One such friend to Jesus is Martha, the sister of Mary and Lazarus. We all have pictured her as a doing person. Her concern is the upkeep of the house and the esteem of her guests. Hers is the spirit of generosity: she wants her guest to feel like family, comfortable and warmed by her home. It is not difficult to imagine why wanderers like Jesus and his disciples who do not have a place to rest would find Martha’s home cooking irresistible. It is not hard to see why they have been Jesus’ particular friends, that when Lazarus died, He, the God of Life, cried as well. And all the more we cannot doubt Martha’s heart for Jesus and his disciples. At the very news of their visit, she excitedly prepares her house like our mothers who would prepare our rooms and our favorite food every time we inform them that we’re coming home.
But we cannot separate Martha and Mary. I suggest that we have to throw into the rubbish bin our interpretation that Mary is far better than Martha. I suggest that we put these icons of faith together and at par with each other. And make these two women images of how we are to make friends with Jesus. To these icons, we can glean the value of friendship in our lives and in our ministry. To me, friendship is what keeps me happy in my life as a priest: because I do not have a family, there are people who offer their hearts and open their homes for me. Why is friendship valuable?

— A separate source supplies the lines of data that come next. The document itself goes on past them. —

Calculated properties

| formula | symmetry | method | remark | heat of formation [eV atom⁻¹] |
|---|---|---|---|---|
| CrTiSiN | R3m | GAM | doubtful: it includes the strain energy of another functional's geometry | -0.45 |
| LaY$_{5}$SbAs$_{5}$ | #1 | r²SCAN | - | -1.75 |
| Sr$_{2}$PtAl | #160 | HSE06 | doubtful: it includes the strain energy of another functional's geometry | -0.70 |
| YBiC3N6 | R3c | LDA | doubtful: it includes the strain energy of another functional's geometry | -0.46 |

Cu2HgSnTe2S2 in C2 by r2SCAN+rVV10 => volume per atom 25.1 Å^3/atom
ThNb2C3 in Immm by DFT-PBEsol => shear elastic modulus 127 GPa, Young's modulus 321 GPa
K2Sc6Te9 in P-62m by DFT-PBEsol => volume per atom 30.4 Å^3/atom
Mg2InPN4 in I-42m, (102)-oriented surface by r2SCAN+rVV10 => valence band maximum below the vacuum level 4.77 eV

First-principles data

Calculations on the (100) facet of Ni3Fe (No. 139) (3.5 Å thick film) with GGA-PBEsol yield a work function of 4.55 eV.

With GGA-PBE, we obtain for a (001)-oriented film of Ta2NbSi6 (film thickness ca. 13 Å, {0001} surface in the underlying hexagonal setting, Mo substitution at the outermost Ta positions) a work function of 4.44 eV.

Calculations on the (100) facet of Co2NiSi6 (No. 71) (5.7 Å thick film) with GGA-PBE yield a work function of 4.88 eV.

With GGA-PBE, we obtain for the (010) surface of ZrTa2C3 (Pmmn) (6.8 Å film) a work function of 3.42 eV.

With LDA, we obtain for a free-standing 2D crystal of Ge2S2TeSe (remark: doubtful) a work function of 5.09 eV.

Calculations on the (100) facet of BiCuSeO (No. 129) (5.8 Å thick film) with PW91 yield a work function of 3.88 eV.

Calculations on the (100) facet of ordered Ta0.5Nb0.5 (No. 11) (8.4 Å thick film) with GGA-PBEsol yield a work function of 4.00 eV.

With GGA-PBE, we obtain for the (001) facet of WMo2Si6 (No. 21) (6.5 Å thick film) a work function of 4.23 eV.

Calculations on a free-standing 2D crystal of TiPtSe3Te (No. 8) (1 ML) with rev-vdW-DF2 (remark: doubtful) yield a work function of 4.56 eV.

In the lab, Ti (P63/mmc) shows a work function of 4.3 eV (typical literature value). With WC, we obtain for the (11-20) facet of α-titanium (No. 194) (8.8 Å thick film) a work function of 3.29 eV.

Calculations on the (001) facet of orthorhombic nickel monogermanide (No. 62) (8.6 Å thick film) with LDA yield a work function of 4.75 eV.

With GGA-PBEsol, we obtain for the (010) facet of CaHfPt2 (No. 38) (10.1 Å thick film) a work function of 2.96 eV.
Calculated properties

According to r2SCAN+D3(BJ)-ATM, SrYBS4 (P21/m) has a computed largest energy gap near the Fermi level of 2.073 eV and a computed occupied-unoccupied gap of 2.073 eV. At the r2SCANh level, Va_N[0] (site 2 of 8) in InGa4Al3N8 (Cm) (32-atom cell) (remark: doubtful: the run may have ended in a false, metastable or unconverged electronic or spin state) shows a computed largest energy gap near the Fermi level of 2.334 eV, a computed occupied-unoccupied gap of 0.000 eV, a net spin magnetisation per cell of 0.500 Bohr magnetons and a maximum local spin moment of 0.067 Bohr magnetons. At the HSE06 level, fergusonite LuNbO4 shows a computed largest energy gap near the Fermi level of 5.148 eV and a computed occupied-unoccupied gap of 5.148 eV. According to r2SCAN+D3(BJ)-ATM, palmierite-type Ba3Nb2O8 has a computed largest energy gap near the Fermi level of 5.293 eV and a computed occupied-unoccupied gap of 5.293 eV.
r2SCAN+rVV10 predicts that K2ZrI2Br4 (C2/m, #12) has an effective mass of conduction electrons along a direction inclined 4° to the reciprocal lattice vector a* of 1.5 m_e, an electron effective mass m_e* at 4° from c of 3.2 m_e and a b-axis electron effective mass of 3.4 m_e.

r2SCAN+rVV10 gives K2AgCeCl8 (P-1, #2) a net magnetic moment μ of 0.00 μB per atom.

Simulation summary

r2SCAN+rVV10 predicts that Ta2CoRu5 [I4/mmm, tetragonal] (remark: doubtful: it includes the strain energy of another functional's geometry) has an E_mix (ref. TaCo3 and TaRu3, both Pm-3m) of 22.59 meV per atom.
Q: What does r2SCAN ΔSCF on HSE06 geometries give for an added Si atom (bonded to 4 O at 1.60 to 1.68 Å; 2.2 Å into the amorphous InGaZnO4 from the interface) at Si on Ga's site with added H (charge +2; 2.2 Å into the amorphous InGaZnO4 from the interface) in a stack of amorphous Al2O3 on amorphous InGaZnO4 (remark: atoms' shifts narrowly missed their lab check; one small model of the interface; includes a wider rearrangement of the stack)?
A: The core-level Si 2p binding energy (from the valence band maximum of amorphous InGaZnO4, calibrated to one measured line) is 100.64 eV.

First, friendship is crucial in our development as persons because we develop our humanity through our relationships. It helps us grow personally, emotionally and morally. The friendship between Jesus and his family friends in Bethany contributed to their growth as persons. In their conversations, they are able to share their feelings, thoughts, dreams, moral judgments and especially criticism. Case in point: As guest in another’s home, we would rather keep quiet if we see something we don’t agree with. But because Martha is a friend of Jesus, He is comfortable to tell Martha not to be too troubled about taking care of Him. Our real friends can point out our warts and at the same time, love them too.
Second, friendship is enjoyed simply on the account of the relationship entered. We just enjoy our friends’ company. A friend is someone who provokes our interests and our passions, invites us to see reality beyond the virtual (and the denials), assists us to reflect and see the depths of our hearts that we are moved to prayer. With whatever we do, friends are able to help us aspire for loftier and noble things.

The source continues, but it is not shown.